Signs of Optimism: Reports of Old Master sales from TEFAF Maastricht are upbeat

Amidst financial uncertainty, Old Masters dealers may have been nervous over the past few weeks  heading into their biggest sales event of the year. The prestigious and widely acclaimed TEFAF [The European Fine Art Fair]  has grown to account for a critical portion of annual turnover. In  lieu of Old Masters’ price stability over the past few months,however, news out of  the fair’s home  in the sleepy Netherlandish town of Maastrict has been upbeat, if not unsurprising.

One dealer remarked to OMNP that the fair was:  “(N)ot quite the unprecedented boom of last year, and visitors (are)  fractionally down, but all the good collectors are here and there appear to be sales throughout.” In their observations from the fair, The Economist painted some vivid scenes of commercial satisfaction:

Would buyers stay away, unconvinced by those optimists who say that art is the new copper-bottomed, inflation-proof investment?

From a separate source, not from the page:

Simulation summary

r²SCAN+rVV10 predicts that ZnY2Te4 (Pnma, no. 62) has a formation energy of -1.32 eV/atom. r²SCAN+rVV10 predicts that SrBa2Sb2 (P-3m1, no. 164) has a formation energy of -1.23 eV/atom. r²SCAN+rVV10 gives GdInBr6 (C2) a formation energy of -1.53 eV/atom. r²SCAN gives AgRuLa3 (P-1, no. 2) a formation energy of -0.28 eV/atom. r²SCAN+rVV10 gives Ba4N2IBr (R-3m, no. 166) a formation energy of -1.40 eV/atom. r²SCAN predicts that Cu2Pd5Mg (I4/mmm, no. 139) has a formation energy of -0.27 eV/atom. r²SCAN predicts that calcium metaniobate (C2/m, no. 12) has a formation energy of -3.11 eV/atom. Experiment gives CaNb2O6 (Pbcn) a formation enthalpy of -2675.2 kJ/mol (298 K). r²SCAN gives Ru4Sr11O24 (I4_1/a, no. 88) a formation energy of -2.26 eV/atom.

In the event, there was little need to worry. Nearly 10,000 people showed up for the grand vernissage the day before the formal opening, and Maastricht airport saw the arrival of 55 private jets, only two fewer than last year.

Johnny van Haeften, a Dutch 17th-century specialist and one of the fair’s stalwarts, sold six pictures in the first hours after the show opened, including a river landscape by Maerten Ryckaert with a small family and a donkey in a punt representing the flight into Egypt. It sold for £800,000, after fetching roughly half that price at Sotheby’s in New York just two months earlier.

At Colnaghi, meanwhile, a Peter Paul Rubens portrait of a young man, painted between 1610 and 1613, was snapped up for just over €5m. Colnaghi’s ebullient director, Conrad Bernheimer, remarked, “If there is a crisis, it must be somewhere else.”

News Coverage:

Art-Fair Prices Cut by 20 Percent as Collectors Buy Old Masters [Scott Reyburn, Bloomberg]

Spring Sprung: Encouraging news from Europe’s leading international art fair [The Economist]

Old Masters remain unscathed by the downturn [Susan Moore, Financial Times]

Rare Beauty in Maastricht [More Intelligent Life]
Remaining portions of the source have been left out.